At one point or another in our lives, we have all tried to conform to standards that aren't our own. It can be something as simple as wearing our hair long because our significant other prefers it that way or buying the latest handbag because fashion magazines tell us we must have it or it can be something more personal like repressing a key part of ourselves for the comfort of someone else. There are different levels of "giving in" and while some are relatively harmless, others can make us lose who we are.
There is nothing wrong with changing to improve ourselves or for growth - I am all for that - but we should never change something about us that WE (and lots of others) love. Let's face it, it is usually women that feel the need to change for a man. I don't like it, don't agree with it but for some reason, that is how it winds up and rarely is it ever worth making the change. Being our authentic selves is as important to our existence as any other essential in our lives. I have known people in long-term relationships where who they are and what they want out of life is lost because they are supporting their spouse's dreams or because children need constant attention or a job makes them lose their identity. It happens to people in all walks of life. So why does this happen to even those that seem to have it all together? Maybe the answer is that we need to keep things in balance. We should never stop being who we are and we should not stop pursuing our interests. Relationships and love should support who we are rather than make us lose ourselves. While I see nothing wrong with giving someone we love all the support and devotion we can, it should be reciprocated. I don't know about you, but I don't want to be a watered down version of me. I want to be the smart, quick-witted, honest, adventurous woman that I am. Being anything less than that is a disservice to myself.
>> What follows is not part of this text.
Predictions of a model fitted to DFT for real and hypothetical materials (not simulated directly).

According to ML-r²SCAN with HSE06's shift, a-Zr<sub>17</sub>Ta<sub>6.5</sub>Al<sub>6.1</sub>Lu<sub>4.4</sub>O<sub>66</sub> (remark: a learned potential made the glass; this method failed a lab check) has a predicted Tauc-plot optical bandgap of 5.0 eV. At the ML-DFT (r2SCAN) level, antifluorite dicalcium germanide (temp. 300 K) shows an isotopically pure κ<sub>ph</sub> of 7 W m⁻¹ K⁻¹. At the ML-DFT (r2SCAN) level, Pd<sub>6</sub>CuAl in I4<sub>1</sub>/amd shows a predicted band gap of 0.0 eV. At the ML-DFT (r2SCAN) level, PtAu/amorphous SiO<sub>2</sub> (remark: a learned potential made the glass; this method failed a lab check) shows a Φ<sub>m</sub>,eff of 5.0 eV. At the ML-DFT (r2SCAN) level, YScCr<sub>3</sub>O<sub>12</sub> in Pc shows an ε<sub>∞</sub> (r2SCAN) of 3.5. At the ML-DFT (r2SCAN) level, CrIrPd<sub>2</sub>(114) surface in I4/mmm shows a r²SCAN adsorption energy of H<sub>2</sub>O of -0.7 eV. According to ML-DFT (r2SCAN), Pd2Ag3Au in Cmmm has a plasma frequency of 6.2 eV. At the ML-r²SCAN+rVV10 level, Hf<sub>2</sub>O<sub>3</sub>Se in P4/nmm shows a m<sub>e</sub>* of 0.7 m0. According to ML-DFT (r2SCAN), Sr<sub>4</sub>CuAg<sub>3</sub>Pd<sub>3</sub>Au(111) surface in Cmmm has a surface energy γ of 0.7 J/m^2. At the ML-hybrid DFT (HSE06) level, In4Sb2S9 in P-3c1 shows a predicted band gap of 1.4 eV. According to ML-hybrid DFT (HSE06), rubidium trifluorocadmate in Pnma has a predicted band gap of 5.6 eV. At the ML-r²SCAN+rVV10 with HSE06 band edges level, the LaSn<sub>3</sub>(110) (Pm-3m)/Si<sub>3</sub>Ge(112) (P-4m2) [diamond structure (110)] interface (remark: this method failed a lab check) shows an E<sub>c</sub> − E<sub>F</sub> at the interface of 0.5 eV. At the ML-DFT (r2SCAN) level, V<sub>3</sub>Ru<sub>4</sub>Ge(01-18) surface in R-3m shows a surface energy γ of 2.3 J/m^2. At the ML-r²SCAN+rVV10 level, a-Si<sub>13.2</sub>In<sub>10.2</sub>W<sub>7.3</sub>Ga<sub>2.3</sub>O<sub>67</sub> (remark: a learned potential made the glass) shows a gravimetric density of 4.7 g/cc. At the ML-r²SCAN with HSE06's shift level, amorphous Si82Ba18 oxide (remark: a learned potential made the glass; this method failed a lab check) shows a predicted Tauc-plot optical bandgap of 6.5 eV. At the ML-DFT (PBEsol) level, TaZnAl(001) surface in Imma shows a WF of 4.3 eV. According to ML-DFT (r2SCAN), tristrontium diphosphide(01-12) surface in P-3m1 has an ionization energy of 3.2 eV. At the ML-DFT (r2SCAN) level, Mg<sub>3</sub>Si<sub>9</sub>N<sub>36</sub>C in R3m (remark: without LO-TO splitting) shows a highest optical phonon frequency at Γ of 2290 cm-1. According to ML-r²SCANh, ZnZrN<sub>2</sub> in Pna2<sub>1</sub> (remark: without LO-TO splitting) has a highest optical phonon frequency at Γ of 757 cm-1. According to ML-DFT (r2SCAN), a-Ta<sub>23.9</sub>Li<sub>18</sub>O<sub>36.6</sub>N<sub>21.5</sub> (remark: a learned potential made the glass) has a dielectric constant κ (static) of 19. At the ML-DFT (r2SCAN) level, amorphous Fe54Co27Al10B9 (remark: a learned potential made the glass) shows a gravimetric density of 7.3 g/cc. At the ML-DFT (r2SCAN) level, Ca<sub>7</sub>MgFe<sub>4</sub>Br<sub>4</sub>O<sub>12</sub> in Cc (remark: without LO-TO splitting) shows a highest optical phonon frequency at Γ of 713 cm-1. According to ML-DFT (r2SCAN), largely disordered BaW on amorphous HfO2 (remark: a learned potential made the glass; this method failed a lab check) has a Φ<sub>m</sub>,eff of 3.3 eV. According to ML-hybrid DFT (HSE06), LiZn(NH<sub>2</sub>)<sub>2</sub>F in Cmcm has a ΔH<sub>f</sub> of -0.8 eV/atom.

Walking on eggshells around a potential mate is not something we should have to do if they are the "one" for us. We should always be ourselves and if who we are isn't appreciated, then the person we were considering isn't the right person to be in our world and they certainly aren't worthy of receiving our heart. Loving ourselves is the most important relationship we will ever have. We should whole-heartedly embrace all of our flaws, quirks and idiosyncrasies because they make us who we are. And who we are is wonderful!